Not another 95 point Halliday $20 bargain
I read today’s mailer from Bert Werden at Winestar with interest as I do most Tuesday mornings. I can’t remember a Tuesday when it didn’t start with a 95 point Halliday sub-$20 bargain, but today the mailer was headed 97 Point Tyrrells & Barossa GSM Vs Rhone.
It didn’t begin the usual way either, but with Bert talking about an email from a subscriber who was ‘critical of our wine choices in The WineStar Journal citing that we “always went for high pointed wines”. Tongue in cheek, I asked in reply if he preferred we promoted the low rated, overpriced and those performing poorly at our own tasting.’
‘The gentleman clarified that, while he disagreed with high ratings on some wines by some critics, he disagreed with low ratings on others. Indeed I totally agree. For every wine that is overrated, there is another that is underrated but we rarely hear about those …’
That’s our job: finding great wines you rarely hear about
Bert adds a strange twist before he dives into his usual sales spiel: ‘I could count on one hand the number of times this decade that I have rated a wine higher than mainstream wine commentators.’ I don’t recall ever seeing his ratings in his weekly mailer, but I think he’s saying most of the scores from the other guys are inflated yet he’s happy to use them to flog his grog.
We don’t sell wine.

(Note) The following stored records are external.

| compound | symmetry | case | theory | remark | result |
|---|---|---|---|---|---|
| (210) BaCu2S2 surface | Pnma, orthorhombic | Cu-terminated, with Cu and Ba beneath, from the bulk band edges | r2SCAN | - | ionization potential 3.69 eV |
| Cr0.25Ni0.75Si | P213, cubic | configurationally random alloy | r2SCAN | - | mean sizes of spin moments in atomic spheres (Cr) 0.65 μB |
| α-Al2O3 | R-3c, rhombohedral | La_{Al}-Ti_{Al} pair | HSE06 | - | binding energy (positive if they attract) (La_Al(+2) + Ti_Al(+1) → La_Al–Ti_Al(+3)) -0.28 eV; binding energy (positive if they attract) (La_Al(+1) + Ti_Al(+1) → La_Al–Ti_Al(+2)) 0.01 eV; binding energy (positive if they attract) (La_Al(0) + Ti_Al(+1) → La_Al–Ti_Al(+1)) 0.33 eV; binding energy (positive if they attract) (La_Al(0) + Ti_Al(0) → La_Al–Ti_Al(0)) 0.14 eV; binding energy (positive if they attract) (La_Al(0) + Ti_Al(-1) → La_Al–Ti_Al(-1)) 0.24 eV; binding energy (positive if they attract) (La_Al(0) + Ti_Al(-1) + e⁻ → La_Al–Ti_Al(-2)) 0.33 eV |
| (101) Pt5AlP surface | P4/mmm, tetragonal | terminated by a half-occupied layer of Pt, with Pt and Pt beneath | r2SCAN | - | work function 4.96 eV |
| (103) TiV2C2 surface | Immm, orthorhombic | V-terminated, with TiC2 beneath | r2SCAN | - | outer atoms move out from slab middle (V) -0.23 Å |
| Sr4AlNbO8 | P21/c, monoclinic | La_{Sr}, site 4e at 0.21 0.22 0.55 | r²SCAN with HSE06 band edges | further charges may be stable | unpaired electrons (charge +1) 0.00; unpaired electrons (charge 0) 1 |
| BaNb2O4 | Pbcm | interstitial H | HSE06 | - | transition level above valence band (0/-1) 0.04 eV; transition level below conduction band (0/-1) 1.42 eV |
| sillimanite (Al2SiO5) | - | Al_{Si} | r²SCAN with HSE06 band edges | - | emission width at 300 K (electron capture at charge 0) 0.76 eV |
| (001) YCu2 surface | Imma, orthorhombic | Y-terminated, with 2 Cu beneath | r2SCAN | - | tensile surface stress averaged over directions 1.3 N/m |
| Cd3(BO3)2 | Pnnm | (010) surface, ending in O over B, 2 O and 3 Cd, from the bulk band edges | r2SCAN | - | ionization potential 7.98 eV |
| alpha-Sr3(PO4)2 | R-3m | Ba on Sr's site, site 3a at 0 0 0, in the growth that favours it most | r²SCAN with HSE06 band edges | further charges may be stable | formation energy with Fermi level in mid gap 0.39 eV |
| MnIn2Se2S2 | R3m, rhombohedral | - | r²SCAN+rVV10 | - | formation energy -0.74 eV/atom |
{"formula": "Zr2InC MAX phase", "sg": "P63/mmc", "case": "(10-10) surface, 11.5 Å film", "xc": "DFT (PBEsol)", "average nearest-neighbor distance [Å]": 2.453, "slab thickness between the outermost nuclei [Å]": 10.22, "minimum atomic pair distance r_min [Å]": 2.181}
{"formula": "MoTaTe4", "sg": "P-6m2", "case": "neutral Mo-on-Ta antisite, 24-atom cell, from the pure elements", "xc": "SCAN", "remark": "doubtful: it includes the strain energy of another functional's geometry", "E_f [eV]": 0.02}
{"formula": "ordered Sn0.125Si0.875", "sg": "Pm, no. 6", "case": "neutral Sn vacancy, -1% biaxial epitaxial strain on (001), i.e. {10-10} of the hexagonal parent, 32-atom simulation cell", "xc": "DFT (PBEsol)", "mean outward displacement of first-shell atoms from the defect site [Å]": -0.485, "maximum host-atom displacement Δr_max [Å]": 0.687}
{"formula": "TaPbPCl", "sg": "P3m1", "case": "sheet, 2 layers", "xc": "rSCAN", "DOS near EF (about ±0.2 eV) [states/eV per atom]": 0.331}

If we did, we’d probably do what Bert does. Andrew Caillard made the point in a recent Gourmet Traveller Wine article – we discuss it in Wine Poetry and Perfect Scores – that tasting notes and scores for wines have become ‘bankable consumer currency.’ Other merchants and wineries use Halliday’s scores (and those of other reviewers) to promote their wines. Why should Bert do anything different?
We’ve probably said enough about Halliday’s inflated scores in James’ top picks in the 2015 Wine Companion. The rest of the guys – Messrs Walsh, Mattinson and Bennie at the Winefront, Huon Hooke and Tyson Stelzer – usually come up with more reliable scores some 3-5 points lower than Halliday’s.
Our ratings aren’t bankable currency
And we’re happy with that. Best Wines is a tiny island in the ocean of the wine business. we’re not on anyone’s radar so we can say outrageous things without people suing us. I have no conflicts of interest. I sometimes wonder what happens when Campbell Mattinson writes reviews for Halliday’s wine companion. Does he inflate his scores to Halliday’s level, and deflate them when he has his Winefront hat on?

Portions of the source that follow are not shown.